Dogs are not our whole life, but they make our lives whole. ~Roger Caras
The dog was created specially for children. He is the god of frolic. ~Henry Ward Beecher
Dogs' lives are too short. Their only fault, really. ~Agnes Sligh Turnbull
As I write this, I yet to know how it all will end. How my daughter and son will respond. I just need to get it out.
I remember bringing this little puppy home. Logan was asleep. Chico sniffed the floor following the path Logan had taken before we laid him down.
Sandra took a little car and ran it up and down his back. Chico sat and smiled, wagging his tail.
Logan at some point in time cried and Chico immediately went searching for the little boy. He loved the kids naturally and easily.
With my depression Chico had begun to be my "service dog". Sensing my moods, my needs, taking care of me.
It is amazing how attached we become to someone, something, in such a short period of time. Our emotions being tied to this animal, this dog...
At first just Sandra claimed this dog as her own. Recently my son has begun to play and love on him as well.
The kids playing fetch, tug-a-war, cuddling underneath the table. If you saw the kids, Chico was not far behind.
Our Chico was roughly two years old. Still smelled like puppy in his ears. A love bug who needed to be cuddled and kissed. Playful and sweet with children of all ages and sizes. This fearful creature was anything but something to be feared. As long as you were not hurting his kids that is.
Today the children and I walked over to the neighbors. As the children played together Chico sat anxiously awaiting his kids. Walking back and forth, following the sounds of the children with his ears, eyes, and chest.
The body language of a dog is amazing if you watch carefully.
As I was helping Logan onto the trampoline, Chico snuck over and was hiding underneath. I turned and saw our dog staring up at the feet of the children. His children that he protects and loves.
I hollered for him to go back to our yard, slowly he turned and went past the tree line. Moments later our sweet dog had been hit and killed by a truck.
I tried to stop it. Hollering for him, going towards him. It was too late. The driver got out and apologized, it wasn't his fault. This stranger, with tears in his eyes carried my sweet boy to the side of the road out of the children's view.

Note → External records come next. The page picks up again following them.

Relaxed structures: Mg4Mn4Si3Ge

A uniaxial stress strained Mg4Mn4Si3Ge along [110]. Positive strain is tensile. Indices refer to the conventional cell of the ordered crystal (I4mm). On the tetragonal axes of the simpler crystal in which Ge and Si aren't told apart, [110] is of the type <100>. The atoms and the rest of the lattice relaxed, so that the only stress is the imposed one.

Mg4Mn4Si3Ge (I4mm), spin-polarized, not the ground state, relaxed in r2SCAN+rVV10:
{"group": "I4mm", "cell": {"a": 5.429, "c": 12.859}, "sites": [["Ge", "2a", 0, 0, 0.128], ["Mg", "2a", 0, 0, 0.4196], ["Mg", "2a", 0, 0, 0.9162], ["Mg", "4b", 0, 0.5, 0.0815], ["Mn", "8c", 0.2496, 0.2496, 0.7513], ["Si", "2a", 0, 0, 0.6364], ["Si", "4b", 0, 0.5, 0.3658]]}

Mg4Mn4Si3Ge (I4mm), spin-polarized, not the ground state, relaxed in HSE06 (doubtful):
{"group": "I4mm", "cell": {"a": 5.741, "c": 13.218}, "sites": [["Ge", "2a", 0, 0, 0.1243], ["Mg", "2a", 0, 0, 0.4226], ["Mg", "2a", 0, 0, 0.9202], ["Mg", "4b", 0, 0.5, 0.0779], ["Mn", "8c", 0.2478, 0.2478, 0.751], ["Si", "2a", 0, 0, 0.6271], ["Si", "4b", 0, 0.5, 0.373]]}

Mg4Mn4Si3Ge (I4mm), spin-polarized, not the ground state, relaxed in HISS (doubtful):
{"group": "I4mm", "cell": {"a": 5.782, "c": 13.314}, "sites": [["Ge", "2a", 0, 0, 0.1233], ["Mg", "2a", 0, 0, 0.4244], ["Mg", "2a", 0, 0, 0.9221], ["Mg", "4b", 0, 0.5, 0.0762], ["Mn", "8c", 0.2489, 0.2489, 0.7508], ["Si", "2a", 0, 0, 0.6266], ["Si", "4b", 0, 0.5, 0.374]]}

Mg4Mn4Si3Ge (I4mm), +0.5% uniaxial strain along [110], spin-polarized, not the ground state, relaxed in r2SCAN (doubtful: the cells may be in different spin or electronic states, so their differences needn't come from the stated change):
{"group": "Fmm2", "cell": {"a": 7.745, "b": 7.88, "c": 12.903}, "sites": [["Ge", "4a", 0, 0, 0.8725], ["Mg", "4a", 0, 0, 0.0831], ["Mg", "4a", 0, 0, 0.5798], ["Mg", "8b", 0.25, 0.25, 0.4192], ["Mn", "8c", 0, 0.249, 0.2492], ["Mn", "8d", 0.2493, 0, 0.2482], ["Si", "4a", 0, 0, 0.3651], ["Si", "8b", 0.25, 0.25, 0.1332]]}

Mg4Mn4Si3Ge (I4mm), +1% uniaxial strain along [110], spin-polarized, not the ground state, relaxed in r2SCAN (doubtful: the cells may be in different spin or electronic states, so their differences needn't come from the stated change):
{"group": "Fmm2", "cell": {"a": 7.783, "b": 7.904, "c": 12.886}, "sites": [["Ge", "4a", 0, 0, 0.8726], ["Mg", "4a", 0, 0, 0.0832], ["Mg", "4a", 0, 0, 0.5799], ["Mg", "8b", 0.25, 0.25, 0.419], ["Mn", "8c", 0, 0.249, 0.2492], ["Mn", "8d", 0.2493, 0, 0.2483], ["Si", "4a", 0, 0, 0.3653], ["Si", "8b", 0.25, 0.25, 0.133]]}

Mg4Mn4Si3Ge (I4mm), +1% uniaxial strain along [110], spin-polarized, not the ground state, relaxed in PBEsol:
{"group": "Fmm2", "cell": {"a": 7.549, "b": 7.664, "c": 12.692}, "sites": [["Ge", "4a", 0, 0, 0.6312], ["Mg", "4a", 0, 0, 0.4151], ["Mg", "4a", 0, 0, 0.9194], ["Mg", "8b", 0.25, 0.25, 0.0821], ["Mn", "8c", 0, 0.25, 0.7507], ["Mn", "8d", 0.2496, 0, 0.7519], ["Si", "4a", 0, 0, 0.1405], ["Si", "8b", 0.25, 0.25, 0.3622]]}

Mg4Mn4Si3Ge (I4mm), +1% uniaxial strain along [110], spin-polarized, not the ground state, relaxed in HSE06 (doubtful):
{"group": "Fmm2", "cell": {"a": 8.102, "b": 8.197, "c": 13.194}, "sites": [["Ge", "4a", 0, 0, 0.6245], ["Mg", "4a", 0, 0, 0.4201], ["Mg", "4a", 0, 0, 0.9225], ["Mg", "8b", 0.25, 0.25, 0.078], ["Mn", "8c", 0, 0.2476, 0.2507], ["Mn", "8d", 0.2478, 0, 0.2513], ["Si", "4a", 0, 0, 0.1272], ["Si", "8b", 0.25, 0.25, 0.3729]]}

Mg4Mn4Si3Ge (I4mm), +1% uniaxial strain along [110], spin-polarized, not the ground state, relaxed in HISS (doubtful):
{"group": "Fmm2", "cell": {"a": 8.161, "b": 8.26, "c": 13.288}, "sites": [["Ge", "4a", 0, 0, 0.6236], ["Mg", "4a", 0, 0, 0.4221], ["Mg", "4a", 0, 0, 0.9242], ["Mg", "8b", 0.25, 0.25, 0.0763], ["Mn", "8c", 0, 0.2488, 0.2505], ["Mn", "8d", 0.2489, 0, 0.2511], ["Si", "4a", 0, 0, 0.1267], ["Si", "8b", 0.25, 0.25, 0.3738]]}

Mg4Mn4Si3Ge (I4mm), +1.5% uniaxial strain along [110], spin-polarized, not the ground state, relaxed in r2SCAN (doubtful: the cells may be in different spin or electronic states, so their differences needn't come from the stated change):
{"group": "Fmm2", "cell": {"a": 7.822, "b": 7.914, "c": 12.869}, "sites": [["Ge", "4a", 0, 0, 0.8725], ["Mg", "4a", 0, 0, 0.0834], ["Mg", "4a", 0, 0, 0.5801], ["Mg", "8b", 0.25, 0.25, 0.4189], ["Mn", "8c", 0, 0.249, 0.249], ["Mn", "8d", 0.2492, 0, 0.2484], ["Si", "4a", 0, 0, 0.3654], ["Si", "8b", 0.25, 0.25, 0.133]]}

Mg4Mn4Si3Ge (I4mm), +1.5% uniaxial strain along [110], spin-polarized, not the ground state, relaxed in PBEsol:
{"group": "Fmm2", "cell": {"a": 7.529, "b": 7.702, "c": 12.685}, "sites": [["Ge", "4a", 0, 0, 0.6312], ["Mg", "4a", 0, 0, 0.415], ["Mg", "4a", 0, 0, 0.9194], ["Mg", "8b", 0.25, 0.25, 0.0822], ["Mn", "8c", 0, 0.2499, 0.2505], ["Mn", "8d", 0.2495, 0, 0.7522], ["Si", "4a", 0, 0, 0.1406], ["Si", "8b", 0.25, 0.25, 0.3621]]}

Mg4Mn4Si3Ge (I4mm), +1.5% uniaxial strain along [110], spin-polarized, not the ground state, relaxed in HSE06 (doubtful):
{"group": "Fmm2", "cell": {"a": 8.094, "b": 8.238, "c": 13.186}, "sites": [["Ge", "4a", 0, 0, 0.6246], ["Mg", "4a", 0, 0, 0.4201], ["Mg", "4a", 0, 0, 0.9225], ["Mg", "8b", 0.25, 0.25, 0.078], ["Mn", "8c", 0, 0.2475, 0.2504], ["Mn", "8d", 0.2478, 0, 0.2516], ["Si", "4a", 0, 0, 0.1272], ["Si", "8b", 0.25, 0.25, 0.3728]]}

Mg4Mn4Si3Ge (I4mm), +1.5% uniaxial strain along [110], spin-polarized, not the ground state, relaxed in HISS (doubtful):
{"group": "Fmm2", "cell": {"a": 8.154, "b": 8.301, "c": 13.277}, "sites": [["Ge", "4a", 0, 0, 0.6237], ["Mg", "4a", 0, 0, 0.422], ["Mg", "4a", 0, 0, 0.9242], ["Mg", "8b", 0.25, 0.25, 0.0763], ["Mn", "8c", 0, 0.2487, 0.2502], ["Mn", "8d", 0.2489, 0, 0.2514], ["Si", "4a", 0, 0, 0.1268], ["Si", "8b", 0.25, 0.25, 0.3737]]}

Mg4Mn4Si3Ge (I4mm), +1.5% uniaxial strain along [110], other dimensions held, spin-polarized, not the ground state, relaxed in r2SCAN (doubtful: the cells may be in different spin or electronic states, so their differences needn't come from the stated change):
{"group": "Fmm2", "cell": {"a": 7.706, "b": 7.822, "c": 12.886}, "sites": [["Ge", "4a", 0, 0, 0.6276], ["Mg", "4a", 0, 0, 0.4168], ["Mg", "4a", 0, 0, 0.9202], ["Mg", "8b", 0.25, 0.25, 0.0809], ["Mn", "8c", 0, 0.2491, 0.2507], ["Mn", "8d", 0.2495, 0, 0.252], ["Si", "4a", 0, 0, 0.1355], ["Si", "8b", 0.25, 0.25, 0.3664]]}

Mg4Mn4Si3Ge (I4mm), +1.5% uniaxial strain along [110], other dimensions held, spin-polarized, not the ground state, relaxed in PBEsol:
{"group": "Fmm2", "cell": {"a": 7.588, "b": 7.702, "c": 12.709}, "sites": [["Ge", "4a", 0, 0, 0.6316], ["Mg", "4a", 0, 0, 0.4148], ["Mg", "4a", 0, 0, 0.9191], ["Mg", "8b", 0.25, 0.25, 0.0824], ["Mn", "8c", 0, 0.25, 0.7508], ["Mn", "8d", 0.2496, 0, 0.7519], ["Si", "4a", 0, 0, 0.141], ["Si", "8b", 0.25, 0.25, 0.3617]]}

Mg4Mn4Si3Ge (I4mm), +1.5% uniaxial strain along [110], other dimensions held, spin-polarized, not the ground state, relaxed in r2SCAN+rVV10 (doubtful: the cells may be in different spin or electronic states, so their differences needn't come from the stated change):
{"group": "Fmm2", "cell": {"a": 7.678, "b": 7.793, "c": 12.856}, "sites": [["Ge", "4a", 0, 0, 0.6278], ["Mg", "4a", 0, 0, 0.4165], ["Mg", "4a", 0, 0, 0.9198], ["Mg", "8b", 0.25, 0.25, 0.0812], ["Mn", "8c", 0, 0.2491, 0.2507], ["Mn", "8d", 0.2495, 0, 0.252], ["Si", "4a", 0, 0, 0.1358], ["Si", "8b", 0.25, 0.25, 0.3661]]}

Mg4Mn4Si3Ge (I4mm), +1.5% uniaxial strain along [110], other dimensions held, spin-polarized, not the ground state, relaxed in HSE06 (doubtful):
{"group": "Fmm2", "cell": {"a": 8.116, "b": 8.238, "c": 13.218}, "sites": [["Ge", "4a", 0, 0, 0.6247], ["Mg", "4a", 0, 0, 0.4202], ["Mg", "4a", 0, 0, 0.9225], ["Mg", "8b", 0.25, 0.25, 0.0778], ["Mn", "8c", 0, 0.2476, 0.2507], ["Mn", "8d", 0.2478, 0, 0.2514], ["Si", "4a", 0, 0, 0.1273], ["Si", "8b", 0.25, 0.25, 0.3727]]}

Mg4Mn4Si3Ge (I4mm), +1.5% uniaxial strain along [110], other dimensions held, spin-polarized, not the ground state, relaxed in HISS (doubtful):
{"group": "Fmm2", "cell": {"a": 8.178, "b": 8.301, "c": 13.313}, "sites": [["Ge", "4a", 0, 0, 0.6238], ["Mg", "4a", 0, 0, 0.4222], ["Mg", "4a", 0, 0, 0.9243], ["Mg", "8b", 0.25, 0.25, 0.0761], ["Mn", "8c", 0, 0.2487, 0.2504], ["Mn", "8d", 0.2489, 0, 0.2512], ["Si", "4a", 0, 0, 0.1269], ["Si", "8b", 0.25, 0.25, 0.3736]]}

As we moved back towards the house Diesel strayed away from me. I bent to pet him and pulled away. Coming inside Diesel grabbed a dog toy and dropped it at Sandra's feet. There he sat looking at her. She
gave him a hug.
I have not told my children that their dog is gone. Their dad needs to be here so we can do it as a family. When we lost Jacki, before Logan was born, Sandra had nightmares and was angry with me. She was barely two.
Now my son is two and my daughter is four. I have no idea what to expect as reactions. We will plant a tree above his grave. A tree that we pick out as a family, just as we had done with Jacki.
It is hard to teach someone how to say goodbye. Especially when it is goodbye for good to someone they love. To my blockhead, my service puppy, we loved you and you will be missed.
Desiree I am so sorry for the loss of your puppy. I am glad the stranger stopped so many do not. You are in my thoughts.